Comma-counting across the centuries
By Deborah Yaffe, Jun 5 2014 01:00PM
I’m a punctuation geek, I must admit. A fellow reporter on my college newspaper once claimed to have heard me declare, with a passion usually reserved for Colin Firth movies or extra-thick coffee milkshakes, “I love commas.”
So imagine my joy at stumbling across this compilation of kind-of-fascinating-if-you’re-really-geeky stats about sentence length, word choice and–yes–comma usage in seven popular novels published between 1811 and 2005. Naturally, Sense and Sensibility is the 1811 representative, stacking up against later works by Dickens, Twain, Tolkien, C.S. Lewis, J.K. Rowling and Stephenie Meyer.
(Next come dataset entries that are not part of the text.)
Estimates, from a fitted model

For each compound: ML-estimated band gap energy [electron volts]; ML-estimated melting point [kelvins]; ML-estimated polycrystalline Young's modulus [GPa]; ML-estimated Debye characteristic temperature [K]
Ca₀.₆₇Mg₀.₃₃S 4.48 2109 103 444
Cs0.9Rb0.1F 9.55 928 26.6 173
SmSCl 2.92 1444 71 259
CuGeAsS 1.23 1041 89 306
TlInS₀.₀₄Se₁.₉₆ 1.34 1021 35.9 150
Al3BC3 2.51 1991 250 800
Rb3Zn0.1Bi0.9S3 2.28 973 21.8 153
Ca₃Sn₃PdCd₃S₁₃ 1.84 1176 54 247
Hg₀.₈Zn₀.₂Se 0.40 1088 44.3 162
NbFe2BiS6 0.61 1281 63 259
Er₄RuSe₄O₄ 0.58 1772 103 264
Fm3̄m Ca₀.₉₇Bi₀.₀₃O 5.42 2807 184 606
AgCu₂P₀.₈As₀.₂Se₄ 1.31 917 54 216
Ama2 KSr₃.₉₄Ba₀.₀₆B₃O₉ 5.36 1680 77 368
KBr₀.₉₂Cl₀.₀₈ 7.13 967 19.4 173
ordered In₀.₅Ga₀.₅S 1.84 1063 51 243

Values estimated by a neural network for possibly hypothetical materials

## junction between β-Al0.5In0.25Ga1.25O3 and β-Al0.5Ga1.5O3, pseudomorphic on β-Al1.5In0.5O3(001)
an ML model of a dielectric-dependent hybrid + SOC results
remark: this method failed a lab check
E_v(first layer) - E_v(second layer): 0.03 eV

## BiGaO3/LaAl0.25Sc0.75O3 on SrTiO3(001)
an ML model of a dielectric-dependent hybrid + SOC results
remark: this method failed a lab check
E_v(first layer) - E_v(second layer): 0.94 eV

## junction between β-AlIn0.25Ga0.75O3 and β-In0.25Ga1.75O3, pseudomorphic on β-Al0.5Ga1.5O3(−201)
an ML model of a dielectric-dependent hybrid + SOC results
remark: this method failed a lab check
E_v(first layer) - E_v(second layer): -0.20 eV

## Sr0.5Pb0.5Hf0.25Ge0.75O3/YAl0.75In0.25O3 on Sr0.5Pb0.5Hf0.25Ge0.75O3(001)
an ML model of a dielectric-dependent hybrid + SOC results
remark: this method failed a lab check
E_v(first layer) - E_v(second layer): 0.91 eV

the magnesium zirconium titanium oxide MgZr0.08Ti0.92O3's room-temperature ML-estimated band gap E_g is 3.93 eV.

Working with the rubidium zinc sulfide Rb2Zn3S4? Remember its ML-estimated energy gap is 4.4 electron volts.

Yes — the room-temperature ML-estimated forbidden gap of Cd1 Ge2 Se12 Zn7 is 2.1 electron volts.

the lutetium calcium iron oxide Lu6CaFe2O8: ML-estimated band-gap energy = 1.1 eV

| Crystal | Space group | System | Method | Remark | Formation energy at the VBM for charge state -1 [eV] |
|---|---|---|---|---|---|
| CaW2TeO9 | P21 | Cl_O defect, under the most favorable growth conditions for the defect | ML-r²SCAN with HSE06 band edges | further charges may be stable | 6.18 |
| Ga2S3 | Cc | H_i defect, under the most favorable growth conditions for the defect | ML-r²SCAN with HSE06 band edges | further charges may be stable | 3.70 |
| Ba2ZnS3 | Pnma | Zn_S defect, under the most favorable growth conditions for the defect | ML-r²SCAN with HSE06 band edges | further charges may be stable | 4.85 |
| SrYF5 | C2/c | Mn on Y's site, in the growth that favours it most | ML-r²SCAN with HSE06 band edges | further charges may be stable | 5.22 |
| ordered CuGaTe0.5S1.5 | C2 | N_Te defect, under the most favorable growth conditions for the defect | ML-r²SCAN with HSE06 band edges | further charges may be stable | 2.67 |
| pyrite-type RuSe2 | - | V_Se defect, under the most favorable growth conditions for the defect | ML-r²SCAN with HSE06 band edges | further charges may be stable | 4.02 |
| Na2Mg2(TeO4)3 | Pbcn | Li_Mg defect, under the most favorable growth conditions for the defect | ML-r²SCAN with HSE06 band edges | further charges may be stable | 2.95 |
| Ag2P3 | C2/m | Ge_P defect, under the most favorable growth conditions for the defect | ML-r²SCAN with HSE06 band edges | further charges may be stable | 1.14 |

{"compound": "(10-10)-oriented hexagonal ordered KZnAs0.5P0.5 surface", "space_group": "P-6m2", "system": "from the bulk band edges", "method": "ML-r2SCAN+rVV10", "ionization potential [eV]": 2.94}
{"compound": "Fd-3m Si(100) on Pm-3m SrTiO3(110)", "method": "ML-r2SCAN+rVV10 with HSE06 band edges", "valence offset (film less substrate) [eV]": 2.82}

Approximate values from a learned model for materials that may not exist

Q: What does ML-DFT-r2SCAN give for BiAlN2 (I-42d) (at a temperature of 300 K)?
A: The median group velocity v_g of the heat carriers is 2.34 km/s.

Q: What does ML-DFT-r2SCAN give for MgZr3O4F6 (Fm-3m) (at a temperature of 300 K)?
A: The median group velocity v_g of the heat carriers is 3.65 km/s.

amorphous Zr-Ge-Ti-Nb-O (cation ratio Zr:Ge:Ti:Nb = 51:23:14:12) by ML-r2SCAN with HSE06's shift (remark: a learned potential made the glass; this method failed a lab check) -> predicted Tauc gap 4.45 eV
Cr1 F9 Hf1 Ni1 [P2/c] by ML-r2SCAN+U and HSE06 -> static permittivity 6.01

Properties predicted by machine learning

formula	symmetry	system	theory	remark	result
R-3m RbDyO2 (0001)/F-43m GaSb (110) heterostructure	-	-	ML-r²SCAN+rVV10 with HSE06 band edges	4f levels left out	valence offset (film less substrate) -0.19 eV
c-BN (001) covered by TiPt8	-	-	ML-DFT-r2SCAN	-	interface energy 3.74 J/m²
Imma NiFe2O4(100) [spinel (110)] on Pnma Mg2SiO4(101)	-	-	ML-r²SCAN+rVV10	this method failed a lab check	work of separation 2.03 J/m²
SrCaSi3	Cmcm	(111) surface	ML-DFT-r2SCAN	-	surface energy 0.62 J/m2
R-3m GeSb2Te4 (0001) on top of I-43m Li3NbO4 (100)	-	-	ML-r²SCAN+rVV10	this method failed a lab check	work of separation 0.31 J/m²
CuZnBiSe3	Cm	Bi on Zn's site	ML-DFT-HSE06	further charges may be stable	transition level above valence band (+1/0) 0.83 eV
F-terminated diamond (110) covered by ScB2	-	-	ML-DFT-r2SCAN	-	interface energy -3.86 J/m²
tetragonal La2Zr2O5Se2	No. 139	-	ML-DFT-r2SCAN	-	formation energy -3.32 eV/atom
RuAl (110)/C-terminated antiperovskite-structured Ti3AlC (001) interface	-	-	ML-r²SCAN+rVV10	this method failed a lab check	work of separation 4.06 J/m²
tetragonal TiCa2O4	No. 135	neutral Ca monovacancy (V_{Ca}), calcium chemical potential at its upper limit	ML-DFT-r2SCAN	-	formation energy 9.27 eV
orthorhombic Ca9Si4O3	No. 74	-	ML-DFT-r2SCAN	-	predicted band gap 0.24 eV
ZnO (10-10) covered by Nb3Ge	-	-	ML-DFT-r2SCAN	-	interface energy 0.19 J/m²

Learned estimates of DFT results (not calculations):

Crystal; Space group; Case; Functional; Result
RbCrTe2; R-3m; temperature: 300; ML-r2SCAN+rVV10; lattice contribution to the thermal conductivity at 300 K (directional average, single isotope per element, r2SCAN + BTE) 4 W/m-K
Li2HfWO6; Pc; 300 K; ML-DFT-r2SCAN; lattice contribution to thermal conductivity in the isotopically pure limit 3 W/m-K
Mg2WRe2Se12; C2/c; temperature: 300; ML-DFT-r2SCAN; lattice contribution to the thermal conductivity at 300 K (directional average, single isotope per element, r2SCAN + BTE) 1.8 W/m-K
K2PdAs2S5; Cmcm; temperature: 300; ML-r2SCAN+rVV10; lattice contribution to the thermal conductivity at 300 K (directional average, single isotope per element, r2SCAN + BTE) 0.6 W/m-K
compound & theory & remark & result \\
\hline
amorphous Nb0.8Ti0.2O2.4 on GaSb & ML-r2SCAN with hybrid band edges & a learned potential made the glass; this method failed a lab check & conduction-band edge of Nb0.8Ti0.2O2.4 above that of GaSb 0.7 eV \\
a-Ti0.9Lu0.1O1.95 gate dielectric on GaN & ML-r2SCAN with hybrid band edges & a learned potential made the glass; this method failed a lab check & conduction-band edge of Ti0.9Lu0.1O1.95 above that of GaN 0.6 eV \\
amorphous tin-arsenic-selenium (50 at.% Sn, 10 at.% As and 40 at.% Se) & ML-r2SCAN+rVV10 & a learned potential made the glass & formation energy -0.2 eV/atom \\
amorphous Sn0.8Zr0.2O2 on monolayer WSe2 & ML-r2SCAN with hybrid band edges & a learned potential made the glass; this method failed a lab check & conduction-band edge of Sn0.8Zr0.2O2 above that of WSe2 -1.5 eV \\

| formula | method | interface dipole Δ [eV] |
|---|---|---|
| K2S3(110) deposited on hexagonal MoTe2(0001), fit 2 | ML-r2SCAN+rVV10 | -0.53 |
| P-3m1 SnS2(0001) on R-3m TlBiTe2(10-14) | ML-r2SCAN+rVV10 | 0.47 |
| P63/mmc AgAlO2(10-10) on P63/mmc MoSe2(0001) | ML-r2SCAN+rVV10 | 0.02 |
| SrMoO4(001) deposited on NaHoS2(10-14) | ML-r2SCAN+rVV10 | -0.36 |
| Cr2AlC(0001) deposited on SrGeTeO6(11-20), fit 2 | ML-r2SCAN+rVV10 | -0.18 |
| La2GeI2(0001) deposited on cubic PbTiO3(110) | ML-r2SCAN+rVV10 | -0.20 |
| Re(10-10) deposited on CaCd2P2(0001) | ML-r2SCAN+rVV10 | 1.50 |
| PtS2(0001) deposited on Ba2NF(0001) | ML-r2SCAN+rVV10 | 2.24 |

{"formula": "BaNb2O6", "sg": "P2/m", "xc": "ML-r2SCAN", "electronic permittivity": 4.70}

Within ML-hybrid DFT (HSE06), ordered Ba₀.₅Sr₀.₅Be₂N₂ (P4/mbm) is found to have a predicted bandgap energy of 2.51 eV.
SrICl (Pnma) was studied in ML-hybrid DFT (HSE06), where its predicted bandgap energy equals 5.08 eV.
Rb₂As₂Se₃S₂O (Immm) was studied in ML-hybrid DFT (HSE06), where its predicted bandgap energy equals 2.07 eV.
scheelite-type rubidium metaperiodate was studied in ML-hybrid DFT (HSE06), where its predicted bandgap energy equals 4.59 eV.
Within ML-hybrid DFT (HSE06), LiAl₅Te₈ (P4̄2m) is found to have a predicted bandgap energy of 2.01 eV.
RbNa3Pa4O12 (Im-3) was studied in ML-hybrid DFT (HSE06), where its predicted bandgap energy equals 4.88 eV.
Within ML-PBE0, Ba2GaTaO6 (I4/m) is found to have a predicted bandgap energy of 6.37 eV.
Within ML-hybrid DFT (HSE06), (SF3)(BF4) (Cmcm) is found to have a predicted bandgap energy of 7.60 eV.
Within ML-hybrid DFT (HSE06), ordered Hg₀.₄Cd₀.₂Zn₀.₄Te (C2) is found to have a predicted bandgap energy of 1.10 eV.
Within ML-hybrid DFT (HSE06), TmPtP (P-6m2) (remark: 4f levels left out) is found to have a predicted bandgap energy of 0.00 eV.
Cs₁₄Si₂Sn₃I₁₈Br₆ (R3̄) was studied in ML-hybrid DFT (HSE06), where its predicted bandgap energy equals 2.56 eV.
Ca₄AlN (Cmcm) was studied in ML-hybrid DFT (HSE06), where its predicted bandgap energy equals 0.00 eV.
Cs₂LiPO₄ (R3m) was studied in ML-hybrid DFT (HSE06), where its predicted bandgap energy equals 6.17 eV.
C₁₂H₂₁NO₄ (P1) was studied in ML-hybrid DFT (HSE06), where its predicted bandgap energy equals 6.32 eV.
Hf2Ni2GaSb (I-42d) was studied in ML-HSE06 with spin-orbit coupling, where its predicted bandgap energy equals 0.58 eV.
Within ML-hybrid DFT (HSE06), SrPd(SeO₄)₂ (R3̄) is found to have a predicted bandgap energy of 3.67 eV.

The scientific validity of this exercise seems dubious, since the books in question have been chosen for their sales figures, rather than their historical typicality or other, more relevant kinds of equivalence. It seems particularly problematic to draw conclusions about sentence length and vocabulary usage when half your sample consists of books self-consciously aimed at children and teenagers.
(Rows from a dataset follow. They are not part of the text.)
# Approximate values from a learned model for real and hypothetical materials

Calculations on La2Cu4Zn5 (Fmmm) with ML-r²SCAN yield a plasma frequency of 3.56 eV.
With ML-r²SCAN, we obtain for Zr8AuP5 (C2/m) a plasma frequency of 2.31 eV.
With ML-r²SCAN, we obtain for La6Hf4ZrPd27Ru (Pmmm) a plasma frequency of 2.76 eV.
Calculations on BaRhIrSi2 (I-4m2) with ML-r²SCAN yield a plasma frequency of 3.53 eV.
With ML-r²SCAN, we obtain for LaY3AlPt2 (Pmc21) a plasma frequency of 2.19 eV.
Calculations on Ca2La3Ni8AgSn (P63mc) with ML-r²SCAN yield a plasma frequency of 1.97 eV.
Calculations on Sr3GaSi (Cmmm) with ML-r²SCAN yield a plasma frequency of 2.08 eV.
Calculations on AsO2 (arsenic dioxide) (P42/mnm) with ML-r2SCAN, from the Fermi surface yield a mean plasma frequency of 4.73 eV.
With ML-r²SCAN, we obtain for TiRhIrPt (Pmmm) a plasma frequency of 5.50 eV.
Calculations on Sr2Ca6Sb (Fm-3m) with ML-r²SCAN yield a plasma frequency of 2.31 eV.
Calculations on NbSn8As6Se4 (P4mm) with ML-r²SCAN yield a plasma frequency of 3.24 eV.
Calculations on Ba2ZnGe2 (P3) with ML-r²SCAN yield a plasma frequency of 1.11 eV.
With ML-r²SCAN, we obtain for Sr9ZnAg3Pb3 (I4/mcm) a plasma frequency of 1.50 eV.
Calculations on Sc2Al5Pd (C2/m) with ML-r²SCAN yield a plasma frequency of 3.75 eV.
With ML-r²SCAN, we obtain for Mo2RhPtCu4 (Amm2) a plasma frequency of 3.62 eV.
With ML-r2SCAN+D4, from the Fermi surface, we obtain for Nb2Bi2PtPbSe11 (P-3m1) a mean plasma frequency of 1.17 eV.
Calculations on Mg2ScAl3GaNi5 (R-3m) with ML-r2SCAN, from the Fermi surface yield a mean plasma frequency of 4.62 eV.
Calculations on Y6MnBi2 (P-62m) with ML-r2SCAN+rVV10 yield a plasma frequency of 1.57 eV.
Calculations on CaPtCuZn4 (Cmmm) with ML-r²SCAN yield a plasma frequency of 5.68 eV.
With ML-r²SCAN, we obtain for VCoB2 (Pnma) a plasma frequency of 2.21 eV.
Calculations on LaNiB (P-1) with ML-r²SCAN yield a plasma frequency of 2.42 eV.
Calculations on Sm3Cr2Ge4 (C2/m) with ML-r²SCAN yield a plasma frequency of 1.73 eV.
With ML-r²SCAN, we obtain for TiV2B4 (Immm) a plasma frequency of 3.35 eV.
With ML-r²SCAN, we obtain for Zr3Zn11 (Immm) a plasma frequency of 3.41 eV.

Approximate values from a learned model for real and hypothetical materials (not calculations)

* Bi4MnS7 (P-3m1): ML-r2SCAN+rVV10 hole effective mass mp* 1.4 m_0
* Rb2SeBr2F4 (I4/mmm, no. 139): ML-r2SCAN+rVV10 hole effective mass mp* 1.8 m_0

Neural-network predictions for known or invented materials.

With ML-r²SCAN, we obtain for MgCoCuSn (space group F-43m) a fractional change in magnetic moment per fractional change in volume of 1.01. With ML-r²SCAN, we obtain for Mg$_{3}$Cu$_{3}$N$_{3}$O$_{17}$ (space group Pmm2) a fractional change in magnetic moment per fractional change in volume of 0.11. With ML-r²SCAN, we obtain for V$_{2}$Ni$_{2}$I$_{7}$ (space group C2/m) a fractional change in magnetic moment per fractional change in volume of 0.15. Calculations on Mn$_{6}$Fe$_{2}$Co$_{4}$Rh$_{3}$ (space group P1) with ML-r²SCAN yield a fractional change in magnetic moment per fractional change in volume of 0.57. Calculations on C$_{14}$H$_{8}$Mn$_{2}$P$_{12}$W (space group P$\bar{1}$) with ML-r2SCAN+rVV10 yield a fractional change in magnetic moment per fractional change in volume of 0.32. Calculations on Mg2NiPdGa4 (space group Amm2) with ML-r²SCAN yield a fractional change in magnetic moment per fractional change in volume of 1.77. Calculations on Li$_{12}$MgMo$_{2}$Ir$_{4}$ (space group P1) with ML-r²SCAN yield a fractional change in magnetic moment per fractional change in volume of 2.58. Calculations on BaSm2NiO5 (space group Immm) with ML-r2SCAN+U (remark: 4f moments left out) yield a fractional change in magnetic moment per fractional change in volume of 0.06. With ML-r²SCAN, we obtain for Zr2Cr4Ge5 (space group Ibam) a fractional change in magnetic moment per fractional change in volume of 1.99. Calculations on B$_{3}$CrO$_{6}$ (space group R3) with ML-r2SCAN+U yield a fractional change in magnetic moment per fractional change in volume of 0.16. Calculations on Al$_{24}$In$_{5}$Ir$_{3}$RhAu$_{15}$ (space group P$\bar{4}$m2) with ML-r²SCAN yield a fractional change in magnetic moment per fractional change in volume of 2.19. With ML-r²SCAN, we obtain for Ta2Ru3Cd2 (space group I4/mmm) a fractional change in magnetic moment per fractional change in volume of 3.29. With ML-r²SCAN, we obtain for La$_{3}$VSn$_{2}$ (space group P$\bar{3}$m1) a fractional change in magnetic moment per fractional change in volume of 0.56. Calculations on TiZnRuAl (space group F$\bar{4}$3m) with ML-r²SCAN yield a fractional change in magnetic moment per fractional change in volume of 3.30. Calculations on FeNi3Sn3Te9O4 (space group Pmm2) with ML-r²SCAN yield a fractional change in magnetic moment per fractional change in volume of 0.38. With ML-r²SCAN, we obtain for Ti$_{3}$Nb$_{6}$VSn$_{4}$ (space group Cm) a fractional change in magnetic moment per fractional change in volume of 2.94.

Predictions of a model fitted to DFT for materials that may not exist (not calculations).

[ML-r2SCAN] MgNb2Bi3AsO13 (P1): optical birefringence = 0.103
[ML-r2SCAN] In5Se4 (R-3m): crystal binding energy relative to isolated atoms = 3.00 eV/atom
[ML-r2SCAN+rVV10] C11H18Br4O5SZn (P-1): n-type DOS effective mass = 8.3 m0
[ML-r2SCAN+rVV10] amorphous As12Se73Te15 (remark: a learned potential made the glass): mean coordination number (MCN) = 2.1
Values estimated by a neural network for possibly hypothetical materials (not first-principles results)

At the ML-r²SCAN level, the scandium nickel platinum antimonide Sc2Ni3PtSb4 [P-4m2] shows a predicted band-gap energy (incl. SOC) of 0.00 eV.

At the ML-HSE level, N2O14Pb2S2Zn3 [Cmc21] shows a predicted band-gap energy (incl. SOC) of 4.87 eV.

According to ML-HSE, Cd2O5S [Pnma] has a predicted band-gap energy (incl. SOC) of 3.88 eV.

According to ML-r²SCAN, the Ba-Ag-In compound BaAg4In4 [P42/nmc] has a predicted band-gap energy (incl. SOC) of 0.00 eV.

At the ML-r²SCAN level, the palladium iridium copper boride PdIr3CuB3 [Pmmm] shows a predicted band-gap energy (incl. SOC) of 0.00 eV.

According to ML-r²SCANh, Na8Ga7AlO16 [C2/m] has a predicted band-gap energy (incl. SOC) of 4.90 eV.

According to ML-r²SCAN, CuPd3Si12 [P4/mmm] has a predicted band-gap energy (incl. SOC) of 0.00 eV.

According to ML-r²SCAN, F3HNa2O5SeTe [P21/c] has a predicted band-gap energy (incl. SOC) of 4.29 eV.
A fitted model's guesses for real and hypothetical materials (not first-principles results).

When Sr2Ni3ZnAs4 (Pm, monoclinic) is calculated with ML-DFT-r2SCAN, the 400–700 nm absorption cross section per volume of a sphere in water in the small-particle limit is 20.5 μm²/μm³.
When ZrPd4Te2 (C2/m, monoclinic) is calculated with ML-DFT-r2SCAN, the DOS at EF with SOC is 0.405 per eV per atom.
When Cr3Fe2N (P4132, cubic) is calculated with ML-DFT-r2SCAN, the absorptive part ε2 of the complex permittivity for 633 nm light is 27.3.
We ran ML-DFT-r2SCAN on Hf3Fe5Al19 (Cmcm, orthorhombic) and found that its energy gain of the FM state over the most stable alternative spin configuration is -8 meV per magnetic atom.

But who cares about accuracy when you can have entertainment? The analysis is brought to us by Tyler Vigen, a Harvard law student who produces a highly diverting blog laying out completely random correlations between obviously unrelated data points. I’m especially partial to the eerily perfect fit between the divorce rate in Maine and the per capita consumption of margarine. What could those divorced Mainers be doing with all that vegetable fat? (No, don’t tell me. I don’t think I want to know.)
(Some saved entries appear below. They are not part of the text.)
Values estimated by a neural network for possibly hypothetical materials (not simulated directly)

TiO(SeO3) (Pnma), Se on O's site by ML-r2SCAN with HSE06 band edges (remark: further charges may be stable) → (+/0) donor level above the valence band 2.1 eV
Sb2Te3 monolayer/Ti(10-11)
functional: ML-r2SCAN+rVV10 with HSE06 band edges
remark: this method failed a lab check
Ec − EF at the interface: -0.14 eV

SnSe2 monolayer/Ag(111)
functional: ML-r2SCAN+rVV10 with HSE06 band edges
remark: this method failed a lab check
Ec − EF at the interface: 0.00 eV

monolayer SnSe on PdBi2
functional: ML-r2SCAN+rVV10 with HSE06 band edges
remark: this method failed a lab check
Ec − EF at the interface: 0.60 eV

WSi2N4 monolayer/TiC(100)
functional: ML-r2SCAN+rVV10 with HSE06 band edges
remark: this method failed a lab check
Ec − EF at the interface: 1.39 eV

HfS2 monolayer/Ir(100)
functional: ML-r2SCAN+rVV10 with HSE06 band edges
remark: this method failed a lab check
Ec − EF at the interface: 0.67 eV

Sb2Te3 monolayer/IrTe2
functional: ML-r2SCAN+rVV10 with HSE06 band edges
remark: this method failed a lab check
Ec − EF at the interface: 0.23 eV

h-BN monolayer/Ti3C2Cl2
functional: ML-r2SCAN+rVV10 with HSE06 band edges
remark: this method failed a lab check
Ec − EF at the interface: 3.57 eV

MoS2 monolayer/HfN(100)
functional: ML-r2SCAN+rVV10 with HSE06 band edges
remark: this method failed a lab check
Ec − EF at the interface: 0.32 eV

BiOCl monolayer/graphite
functional: ML-r2SCAN+rVV10 with HSE06 band edges
remark: this method failed a lab check
Ec − EF at the interface: -0.01 eV

monolayer MoTe2 on ZrTe2
functional: ML-r2SCAN+rVV10 with HSE06 band edges
remark: this method failed a lab check
Ec − EF at the interface: 1.17 eV

PtTe2 monolayer/IrO2(110)
functional: ML-r2SCAN+rVV10 with HSE06 band edges
remark: this method failed a lab check
Ec − EF at the interface: 0.81 eV

α-In2Se3 monolayer (tetrahedral In down)/Co(0001)
functional: ML-r2SCAN+rVV10 with HSE06 band edges
remark: this method failed a lab check
Ec − EF at the interface: 0.14 eV

GaS monolayer/HfSiS
functional: ML-r2SCAN+rVV10 with HSE06 band edges
remark: this method failed a lab check
Ec − EF at the interface: 1.19 eV

monolayer PtSe2 on In(101)
functional: ML-r2SCAN+rVV10 with HSE06 band edges
remark: this method failed a lab check
Ec − EF at the interface: 0.62 eV

MoSi2N4 monolayer/ZrSiS
functional: ML-r2SCAN+rVV10 with HSE06 band edges
remark: this method failed a lab check
Ec − EF at the interface: 1.26 eV

monolayer ZrSe2 on WSi2(110)
functional: ML-r2SCAN+rVV10 with HSE06 band edges
remark: this method failed a lab check
Ec − EF at the interface: 0.30 eV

Estimates, from a fitted model

In Cu2SiHgTe4 the ML-estimated band gap is 0.78 electron volts at room temperature.
By comparison, the ML-estimated fundamental band gap of Gd2MgO4 (gadolinium magnesium oxide) is 5.72 eV.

Vigen’s latest effort reveals some things we might have guessed–Jane Austen uses longer sentences and far more semicolons than Stephenie Meyer, for instance–and provides quantitative verification of some much-remarked aspects of Austen’s style. It’s not startling to learn that Austen, known for her balanced, economical prose and her sparing use of description, employs fewer adjectives and refers to colors far less often than do the later writers.
On the other hand, some of Vigen's findings are more surprising. Would you have guessed that half the words in S&S are among the one hundred most common in the English language? Or that Austen uses exclamation points three times more often than Meyer?
Myself, I blame Anne Steele for the exclamation-point thing (“Poor little creature!. . . . What a charming man he is!. . . . Oh! dear! one never thinks of married men’s being beaux”–and that’s just in one chapter). But verifying that hypothesis would certainly require another study.